30.4.08

Pander Watch



Andrew Sullivan and Thomas Friedman have called "pandering" on Clinton and McCain's gas tax holiday proposal. Friedman makes a solid case that the tax holiday achieves little but over emphasizes the negative effect on behavior. You can't say the gas tax is so small that removing it won't save consumers any real money and then turn around and say that it will negatively impact behavior. He raises a fair point that even using the windfall tax money to finance the plan is a foolish use of revenue for posturing, but is it really empty?

 
Now Sullivan and Friedman have rightfully criticized the Bush's inept handling of Katrina, Some have even suggested that the President flying to New Orleans and passing out water bottles would have shown leadership. Really? Isn't that little more than posturing according to this argument? Surely the President's presence would cost millions upon millions and disrupt the work effort. The leadership is in the making of the effort despite the otherwise foolishness of the gesture. Giving people the relief of 18.4 cents per gallon isn't much less helpful than the bottle of water the President would be handing to a man who just lost his home.

Friedman makes a solid case which I have also made about the need for an energy policy and we largely agree. Sullivan's criticism is discouragingly vapid in comparison. This is sadly Sullivan's lowest ebb since he imitated Bush's Scotty in the run up to the war. No, not Barnie, Blair.

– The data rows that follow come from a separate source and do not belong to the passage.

Estimates, from a fitted model

For each compound: ML-estimated shear modulus [GPa]; ML-estimated coefficient of thermal conductivity [W/(m K)]; ML-estimated bulk modulus [GPa]; ML-estimated highest phonon frequency [cm^-1]
Zn2GeSi0.25Sn0.75As4 is 38.2 4.1 70 360
Nb3.5Ge0.5 is 71 10 179 250
CsGd3AlFe3O11 is 57 2.8 141 780
Ti0.9Zr0.1C0.982 is 185 34 238 670
BaLaNaTe3 (Cmcm) is 15.2 1.0 28.0 160
LaCuS0.7Se0.3O (P4/nmm) is 42.5 1.9 86 470
tricopper silicide (Pmmn) is 61 90 145 320
KS4 is 6.6 1.3 11.6 500
Cs3CrO3 is 11.5 0.8 25.5 690
Na2NbAlGe3O11 is 37.1 1.6 76 980
TaNi4 (R-3m) is 97 22 227 300
NaMgGa3O6 is 50 5.0 103 790
HoCoGe0.25Ga4.75 is 58 32 98 270
Zr2InS4 is 25.1 3.4 49.0 370
SrTi(NiBi)2 (F-43m) is 35.0 2.1 75 250
CeB2Si2 is 89 27 127 760
P0.1V1.9O5 is 39.2 3.5 76 1100
Sr2TmSbS6 is 26.8 0.8 54 360
Rh2TlC (P6_3/mmc) is 55 19 160 660
ZnSi4NiFe10 is 82 11 170 400
Ti3F2 is 58 3.9 122 440
PO2 is 18.0 5.0 25.5 1300
Gd2Sr0.94Ba0.06Fe2O7 is 73 3.3 160 680
Sr2TiSiO6 is 119 6.3 180 830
# Estimates from a network trained on simulations for materials that may not exist

Crystal, Symmetry, Theory, Result
HoTiAl3ZnFe, I4mm, ML-DFT-r2SCAN, plasma energy in r2SCAN 2.71 eV
Y2RuPdGa4, Amm2, ML-DFT-r2SCAN, plasma frequency 3.95 eV
Hf4RhAg, P4/mmm, ML-DFT-r2SCAN, plasma frequency 3.62 eV
NdNi4Au3O12, P63mc, ML-r2SCAN+U, plasma frequency 1.22 eV
NiGa2Sb3, P21/m, ML-r2SCAN+rVV10, plasma frequency 3.97 eV
Ba8Ag5Au, I-4, ML-DFT-r2SCAN, plasma frequency 1.75 eV
Mn18Cu14Pd2Rh3, C2, ML-DFT-r2SCAN, plasma frequency 2.40 eV
PdPtGe2, Pmn21, ML-DFT-r2SCAN, plasma frequency 4.65 eV
Ho2Fe3B6, Cmmm, ML-DFT-r2SCAN, plasma frequency 2.12 eV
Co3Ge6BiAu2, P4/m, ML-DFT-r2SCAN, plasma frequency 3.17 eV
K2Zr8CdIn, I4/mmm, ML-DFT-r2SCAN, plasma frequency 2.50 eV
Al12Si3GeRu2, Cmmm, ML-DFT-r2SCAN, plasma frequency 3.65 eV
Co2GaSc, I41md, "ML-r2SCAN, from the Fermi surface", mean plasma frequency 2.47 eV
La2Mg3AuSb4, P-4m2, ML-DFT-r2SCAN, plasma frequency 3.82 eV
Fe2Pt2Al, R-3m, ML-DFT-r2SCAN, plasma frequency 5.94 eV
TaV2Mo8, Cmc21, ML-DFT-r2SCAN, plasma frequency 6.37 eV
LaSi2Zn2O4Se2, I4/mmm, ML-r2SCAN+rVV10, plasma frequency 2.41 eV
Sc2PdAl8, P4/mmm, ML-DFT-r2SCAN, plasma frequency 4.76 eV
RbAu2Ga, Pmna, ML-DFT-r2SCAN, plasma frequency 3.23 eV
Pd2Hf6B, Pma2, ML-DFT-r2SCAN, plasma frequency 2.14 eV
Hf3Ni2Pd2P4, Pm, ML-DFT-r2SCAN, plasma frequency 1.10 eV
Sb5Ru3Mg2, I213, ML-DFT-r2SCAN, plasma frequency 1.73 eV
Ag2In6Sn, C2/m, ML-DFT-r2SCAN, plasma frequency 6.57 eV
HfZr2TiSi2, P1, ML-DFT-r2SCAN, plasma frequency 2.69 eV
SrMgZn2Ge2, P-3m1, ML-DFT-r2SCAN, plasma frequency 2.38 eV
NiFeGe, Pnma, ML-DFT-r2SCAN, plasma frequency 3.25 eV
Ag9Zn2Al, P4/mmm, ML-DFT-r2SCAN, plasma frequency 7.89 eV
Zr6Pd7Ga16, Fm-3m, ML-DFT-r2SCAN, plasma frequency 2.55 eV
SrMg3In15Cu, I4/mmm, ML-DFT-r2SCAN, plasma frequency 5.63 eV
TiTa2Ir2Mo4, C2/m, ML-DFT-r2SCAN, plasma frequency 4.36 eV
Ca2Ag3Al4Si, P-4m2, ML-DFT-r2SCAN, plasma frequency 5.15 eV
Tl2Ir3CuGa4, P-4m2, ML-DFT-r2SCAN, plasma frequency 4.39 eV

Machine-learning estimates for real and hypothetical materials (not calculations):

At the ML-r2SCAN+rVV10 with HSE06 band edges level, cubic LaB6(111) deposited on tetragonal TeO2(100) (remark: this method failed a lab check) shows a hole barrier of 2.6 eV.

Values estimated by a neural network for materials that may not exist (not first-principles results)

When the R-3m RbHoS2(0001)/Fd-3m Ge(111) interface is calculated with ML-r2SCAN+rVV10, the minimum interfacial distance is 3.57 Å.
We ran ML-r2SCAN+rVV10 on the Fm-3m TiN(100)/R-3m Ca2PI(10-11) interface and found that its minimum interfacial distance is 2.62 Å.
We ran ML-r2SCAN+rVV10 on Pm-3m YbPd(111) on P63/mmc Co(0001) and found that its minimum interfacial distance is 2.55 Å.
When P63mc InN(10-10) on Pna21 SrP2(110) is calculated with ML-r2SCAN+rVV10, the minimum interfacial distance is 2.29 Å.
We ran ML-r2SCAN+rVV10 on the I41/amd TaBO4(100)/R-3m MgB9N(0001) interface and found that its minimum interfacial distance is 1.46 Å.
We ran ML-r2SCAN+rVV10 on the Pnma LaAsTe(001)/Fm-3m NaBr(110) interface, lattice match 3 and found that its minimum interfacial distance is 2.99 Å.
When Pmn21 WTe2(001) on P63/mmc MoSe2(0001) is calculated with ML-r2SCAN+rVV10, the minimum interfacial distance is 3.67 Å.
When the Pbam Ca2SnO4(010)/Fm-3m CaSe(100) interface is calculated with ML-r2SCAN+rVV10, the minimum interfacial distance is 2.28 Å.
When the Pm-3m RbCaF3(100)/P63mc CdS(10-10) interface is calculated with ML-r2SCAN+rVV10, the minimum interfacial distance is 2.27 Å.
When the Fm-3m Pt(100)/Pnma SrCO3(001) interface, lattice match 3 is calculated with ML-r2SCAN+rVV10, the minimum interfacial distance is 2.20 Å.
We ran ML-r2SCAN+rVV10 on the Fm-3m Pd(111)/C2/c SrGa4O7(100) interface and found that its minimum interfacial distance is 2.10 Å.
When the Fm-3m Ag(111)/P63/mmc Na3As(10-10) interface, lattice match 2 is calculated with ML-r2SCAN+rVV10, the minimum interfacial distance is 2.67 Å.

hexagonal ZnO(0001)A contacted by body-centered cubic Na(110)
functional: ML-r2SCAN+rVV10 with HSE06 band edges
remark: this method failed a lab check
Schottky barrier height for electrons: -0.02 eV

UH₈C₆O₆ (#2)
functional: ML-PBE0
remark: without LO-TO splitting
maximum zone-center phonon frequency (no LO-TO splitting): 3243 1/cm

CaGe2Al (Cmcm)
functional: ML-r2SCAN
predicted band gap: 0.00 eV

Rb₄S₈ScTm₃ (#81)
functional: ML-r2SCAN
static relative permittivity: 12.2

amorphous Al63Bi23Ge14 oxide
functional: ML-r2SCAN
remark: a learned potential made the glass
static dielectric constant: 12.0

Sr2Ag2SeSF2 (P4mm), Ag migration by the vacancy mechanism, charge: 1, path: the easiest
functional: ML-HSE06 on a learned potential's paths
migration energy: 0.05 eV

Pd(001)/VSi₂(11−21) stack
functional: ML-r2SCAN+rVV10
remark: this method failed a lab check
ideal work of separation (W_sep): 4.40 J/m²

amorphous Al₂O₃–FeNb interface
functional: ML-r2SCAN
remark: a learned potential made the glass; this method failed a lab check
Φ_m,eff: 3.85 eV

amorphous SiO2/HfO2 with an oxide layer of 75% Y and 25% Ga
functional: ML-r2SCAN
remark: a learned potential made the glass; this method failed a lab check; the HfO2 is largely crystalline
shift in threshold voltage: -0.295 V

AuGa₃La₃(010) surface (#12)
functional: ML-r2SCAN
work function: 3.19 eV

hexagonal Si₃N₄(10-10) contacted by GdFeO3-type SrRuO₃(010)
functional: ML-r2SCAN+rVV10 with HSE06 band edges
remark: this method failed a lab check
Schottky barrier height for electrons: 4.21 eV

Nb4CoNi (P4/mcc)
functional: ML-PBEsol
predicted band gap: 0.00 eV

tetragonal ZnSnP₂(100)/orthorhombic Sr₃As₄(110) stack
functional: ML-r2SCAN+rVV10 with HSE06 band edges
valence band step from Sr₃As₄ to ZnSnP₂: -0.03 eV

film of MoAl₅ on 4H-SiC(000-1)
functional: ML-r2SCAN with HSE06 band edges
remark: this method failed a lab check
Schottky barrier height for electrons: 2.30 eV

LaGe on AlN(0001)
functional: ML-r2SCAN
interface energy: 1.69 J/m²

C₃SiTi₄ MAX phase(10-10) surface
functional: ML-r2SCAN
adsorption energy of CO calculated with the r²SCAN functional: -1.58 eV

Properties predicted by machine learning for materials that may not exist (not simulated directly)

With ML-DFT-r2SCAN, we obtain for Si3Ir2Au2 in I4/mmm, #139 a formation energy of -0.35 eV per atom. With ML-r2SCAN+rVV10 with HSE06 band edges, we obtain for a Zn3Mo2O9 (001) (P21/m)/InGaP2 (001) (P-4m2) [zincblende (100)] heterostructure a VBM of Zn3Mo2O9 relative to InGaP2 of -2.56 eV.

formula; theory; remark; electron injection barrier [eV]
PdTe2/ML GeSe; ML-r2SCAN+rVV10 with HSE06 band edges; this method failed a lab check; 1.3
Pd(100)/ML GeSe; ML-r2SCAN+rVV10 with HSE06 band edges; this method failed a lab check; 0.8
Cu3Au(111)/ML ZrNCl; ML-r2SCAN+rVV10 with HSE06 band edges; this method failed a lab check; 0.2
CuZn(110)/ML Bi2Te3; ML-r2SCAN+rVV10 with HSE06 band edges; this method failed a lab check; -0.8
monolayer TiS3 on ZrC(100); ML-r2SCAN+rVV10 with HSE06 band edges; this method failed a lab check; 0.2
monolayer GaTe on Rh(111); ML-r2SCAN+rVV10 with HSE06 band edges; this method failed a lab check; 0.9
Ti2CCl2/ML BiOBr; ML-r2SCAN+rVV10 with HSE06 band edges; this method failed a lab check; -0.1
TiTe2/ML GaTe; ML-r2SCAN+rVV10 with HSE06 band edges; this method failed a lab check; 1.3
crystal	symmetry	system	functional	remark	result
single-layer HfSe$_2$/Sc(0001) interface	-	-	ML-r2SCAN+rVV10	-	unrelaxed work of separation 2.1 J/m²
(001) tetragonal intermetallic Ni$_2$Ag$_3$Pt$_5$ surface	P4/mmm, #123	-	ML-DFT (r2SCAN)	-	work function 4.4 eV
hexagonal Y$_5$Mg$_3$Ta$_2$Ag$_2$Pd$_3$	P-62m, #189	neutral Y vacancy, Y-rich	ML-DFT (r2SCAN)	-	formation energy 2.8 eV
orthorhombic palladium bismuth phosphide Pd$_2$BiP	Pbcm, #57	-	ML-DFT (r2SCAN)	-	plasma frequency 4.7 eV
Ge(111)/Nb$_3$Sn interface	-	-	ML-r2SCAN with HSE06 band edges	this method failed a lab check	electron barrier 0.5 eV
hexagonal yttrium scandium oxide YScO$_3$	P6$_3$cm, #185	Cu interstitial, in the growth environment that most promotes this defect	ML-r2SCAN with HSE06 band edges	further charges may be stable	formation energy with Fermi level in mid gap 2.2 eV
monoclinic uranium vanadium chloride U$_2$VCl$_6$	C2/m, #12	-	ML-r2SCAN+U+rVV10	-	mean electron effective mass 3 electron masses
amorphous hafnium-selenium-sulfur (34 at.% Hf, 28 at.% Se and 38 at.% S)	-	-	ML-r2SCAN+rVV10	a learned potential made the glass	density 7.6 g/cm³
rhombohedral palladium oxide Pd$_2$O$_3$	R-3m, #166	-	ML-r2SCAN+rVV10	-	shear modulus 42 GPa
Ca(111) in contact with ThO$_2$(110)	-	-	ML-r2SCAN+rVV10 with HSE06 band edges	-	electron barrier 1.5 eV
rhombohedral Bi$_6$TeO$_{12}$	R-3, #148	-	ML-r2SCAN+rVV10	-	predicted band gap 2.8 eV
Cu(111) in contact with LaOCl(001)	-	-	ML-r2SCAN+rVV10	this method failed a lab check	work of separation 0.4 J/m²
ScW4N6	C2/m	(10-1) surface	ML-DFT (r2SCAN)	-	work function 4.1 eV
tetragonal yttrium niobium germanide YNb$_2$Ge$_2$	I4/mmm, #139	-	ML-DFT (r2SCAN)	-	shear modulus 58 GPa
HfBBiO5	P31	-	ML-DFT (r2SCAN)	-	electronic permittivity 4.7
tetragonal TiGeO$_4$	I4$_1$/amd, #141	-	ML-DFT (r2SCAN)	-	mean linear thermal expansion at 300 K 6 ppm/K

Estimates, from a fitted model

ML-estimated bandgap [electron-volts]
BSbS4 2.38
intermetallic KGa 0.88
Bi11.25Y0.75TiO20 (bismuth yttrium titanium oxide) 3.14
Ta2NiS6 (tantalum nickel sulfide) 0.56
Ag2In1.8Bi0.2Se3S 1.39
C4SBr4O2 (C2/c, no. 15) 2.88
Si3As3Pt 1.04
InAg(MoO4)2 2.76
CuSb0.7Ta1.3O6 2.48
La2SnBr2 (lanthanum tin bromide) 0.54
Mo0.92Co0.08O2 (molybdenum cobalt oxide) 1.02
Sn0.67Co0.33O2 (tin cobalt oxide) 1.77
RuSi0.1Ge0.9 0.22
BaCe2Ta2V2O14 1.90
LaOBr0.99Cl0.01 5.39
CaCu2GeS4 2.48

Machine-learning estimates

Calculations on amorphous Ag–Na–Te–Se (21 at.% Ag, 13 at.% Na, 12 at.% Te and 54 at.% Se) with ML-r2SCAN with HSE06's shift (remark: a learned potential made the glass; this method failed a lab check) yield an estimated E_g (Tauc) of 0.8 eV. Calculations on Pd (001)/GaN (10−10) (wurtzite structure) with ML-r2SCAN+rVV10 with HSE06 band edges yield a Schottky barrier to the conduction band of 1.8 eV.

- Sc3Tl (P63/mmc, no. 194), Sc–Tl antisite pair, charge: 0: ML-r2SCAN energy to exchange two nearby atoms 1.63 eV
- EuMg5 (P6/mmm), Eu and Mg on each other's sites, charge: 0: ML-r2SCAN energy to exchange two nearby atoms 1.16 eV
- Cs3GdO8V2 (P-1, no. 2), Cs–Gd antisite pair, charge: 0: ML-r2SCAN energy to exchange two nearby atoms 2.52 eV
- CoPtTi2 (P4/mmm, no. 123), Co–Pt antisite pair, charge: 0: ML-r2SCAN energy to exchange two nearby atoms 0.09 eV
- O5Sr4Zn (I4, no. 79), Sr–Zn antisite pair, charge: 0: ML-r2SCAN energy to exchange two nearby atoms 0.36 eV
- CaKO4V (Cmcm, no. 63), V–Ca antisite pair, charge: 0: ML-r2SCAN energy to exchange two nearby atoms 5.19 eV
- Cu2SiO4 (I41/amd), Cu and Si on each other's sites, charge: 0: ML-r2SCAN energy to exchange two nearby atoms 3.70 eV
- NiRh2Se4 (Fd-3m, no. 227), Ni–Rh antisite pair, charge: 0: ML-r2SCAN energy to exchange two nearby atoms 0.69 eV
- KGdP4O12 (P21), K and P on each other's sites, charge: 0: ML-r2SCAN energy to exchange two nearby atoms 6.08 eV
- NiO4Zr (P21/c, no. 14), Zr–Ni antisite pair, charge: 0: ML-r2SCAN energy to exchange two nearby atoms 1.55 eV
- ordered Ge0.5Si0.5Se2 (P3121, no. 152), Ge–Si antisite pair, charge: 0: ML-r2SCAN energy to exchange two nearby atoms 0.15 eV
- CsCl-type AlFe, Al–Fe antisite pair, charge: 0: ML-r2SCAN energy to exchange two nearby atoms 0.96 eV
- Cr3Mn2PtSe10Zn (P63/mmc, no. 194), Pt–Cr antisite pair, charge: 0: ML-r2SCAN energy to exchange two nearby atoms 1.21 eV
- CaMgSi2 (P-4), Ca and Si on each other's sites, charge: 0: ML-r2SCAN energy to exchange two nearby atoms 3.07 eV
- FrN4 (P6/mmm, no. 191), Fr–N antisite pair, charge: 0: ML-r2SCAN energy to exchange two nearby atoms 5.10 eV
- PSbTiZr (P-3m1, no. 164), Zr–P antisite pair, charge: 0: ML-r2SCAN energy to exchange two nearby atoms 5.58 eV
- LiNb3O8 (C2/c, no. 15), Li–Nb antisite pair, charge: 0: ML-r2SCAN energy to exchange two nearby atoms 1.64 eV
- Pd5Si (P6/mmm, no. 191), Pd–Si antisite pair, charge: 0: ML-r2SCAN energy to exchange two nearby atoms 1.59 eV
- Ba3Ca5 (Cmcm), Ca and Ba on each other's sites, charge: 0: ML-r2SCAN energy to exchange two nearby atoms -0.08 eV
- Al3MnSc3Si2 (P-62m, no. 189), Mn–Si antisite pair, charge: 0: ML-r2SCAN energy to exchange two nearby atoms 1.45 eV
- CuS2Tm (Pnma, no. 62), Tm–Cu antisite pair, charge: 0: ML-r²SCAN+rVV10 energy to exchange two nearby atoms 3.29 eV
- AlO3Rh (Pnma, no. 62), Al–Rh antisite pair, charge: 0: ML-r2SCAN energy to exchange two nearby atoms 1.56 eV
- YSc3C2Se2 (P3m1), Se and C on each other's sites, charge: 0: ML-r2SCAN energy to exchange two nearby atoms 2.05 eV
- In2Ru2Sb4Y3 (C2/c, no. 15), Ru–In antisite pair, charge: 0: ML-r2SCAN energy to exchange two nearby atoms 2.40 eV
Learned estimates of DFT results for materials that may not exist

[ML-HSE06] Y₁₁SiTa₃TcO₂₈ (space group P1): predicted band gap = 3.4 eV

# A fitted model's guesses for materials that may not exist (not simulated directly)

We ran ML-r²SCAN+rVV10 on Fm-3m KH(110) on Pnma Pd3B(110) (remark: this method failed a lab check) and found that its work of separation is 1.7 J/m².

A fitted model's guesses (not simulated directly)

Task: estimate the ML-DFT-r2SCAN result for the (310) surface of monoclinic Ni8 P2 Sc1 [C2/m].
Answer: adsorption energy of NH3 by r2SCAN -1.23 eV

Q: What does an ML model of the study of adsorption in HSE06+D4 (starting from r²SCAN's structures) give for the (100) surface of tetragonal K2 Ni1 O2 [I4/mmm]?
A: The adsorption energy of H by HSE06+D4 is -0.16 eV.

Task: estimate the ML model of the study of adsorption in HSE06+D4 (starting from r²SCAN's structures) result for the (010) surface of orthorhombic Al1 B1 O3 [Pna2_1].
Answer: adsorption energy of OH by HSE06+D4 1.23 eV

Task: estimate the ML-BEEF-vdW, on RPBE's structures result for the (100) surface of orthorhombic B1 V5 [Cmmm].
Answer: adsorption energy of H by BEEF-vdW -1.00 eV

Q: What does ML-RPBE give for the (010) surface of monoclinic B4 Mo1 Ni2 Zr3 [Cm]?
A: The adsorption energy of O by RPBE is -2.37 eV.

Q: What does an ML model of the study of adsorption in HSE06 (starting from r²SCAN's structures) give for the (001) surface of tetragonal Fe1 Re1 Ti2 [P4/mmm]?
A: The adsorption energy of CO by HSE06 is -3.40 eV.

Task: estimate the ML model of the study of adsorption in HSE06 (starting from r²SCAN+rVV10's structures) result for the (010) surface of monoclinic In1 O4 P1 [C2].
Answer: adsorption energy of H by HSE06 -0.05 eV

Q: What does ML-RPBE give for the (010) surface of La3Mg2Ga3 [Cmcm]?
A: The adsorption energy of C by RPBE is 2.08 eV.

Q: What does an ML model of the study of adsorption in HSE06 (starting from r²SCAN's structures) give for the (101) surface of tetragonal Fe1 Mn3 Ni12 [P4/mmm]?
A: The adsorption energy of H by HSE06 is -0.73 eV.

Task: estimate the ML model of the study of adsorption in HSE06 (starting from r²SCAN+rVV10's structures) result for the (111) surface of cubic Cd3 Hf1 Nb3 [Fd-3m].
Answer: adsorption energy of CO by HSE06 -3.02 eV

Q: What does ML-DFT-r2SCAN give for the (211) surface of cubic In1 Li2 Pt1 [F-43m]?
A: The adsorption energy of H by r2SCAN is -0.44 eV.

Task: estimate the ML-RPBE result for the (101) surface of tetragonal Hf1 Zn1 [P4/mmm].
Answer: adsorption energy of H by RPBE -0.81 eV

Task: estimate the ML-DFT-r2SCAN result for the (223) surface of monoclinic Ag4 Ga1 Y6 Zn1 [C2/m].
Answer: adsorption energy of NH3 by r2SCAN -1.10 eV

Q: What does ML-DFT-r2SCAN give for the (10-1) surface of monoclinic As2 N1 Ni2 Sr2 [C2/m]?
A: The adsorption energy of N by r2SCAN is 0.72 eV.

Task: estimate the ML-RPBE result for the (0001) surface of hexagonal Au1 C2 V3 [P6_3/mmc].
Answer: adsorption energy of CO by RPBE -1.43 eV

Q: What does an ML model of the study of adsorption in HSE06 (starting from r²SCAN+rVV10's structures) give for the (0001) surface of rhombohedral In1 Ni3 S2 Sn1 [R-3m]?
A: The adsorption energy of S by HSE06 is 0.14 eV.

Neural-network predictions for known or invented materials.

We ran ML-r²SCAN+rVV10 on R-3 ZnPtF6(01-12) on Fm-3m CoSi2(110) (remark: this method failed a lab check) and found that its work of separation is 1.71 J/m².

Approximate values from a learned model for materials that may not exist (not first-principles results).

ML-r2SCAN+rVV10 with HSE06 band edges run on Cu3Au(111) on LaScO3(001) (orthorhombic perovskite structure) finished: n-type Schottky barrier = 2.68 eV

Hillary is evil because she panders. Obama doesn't pander because pandering involves proposals and solutions of which he has very few. The people want change and what does Obama promise but ethereal change. It is open ended pandering? What kind of change does Obama specifically propose? No one knows, but it will certainly be different. Much like Obama, you can imagine the change however you want to imagine it. Details about policy, like details about Obama, slowly but surely destroy the illusion.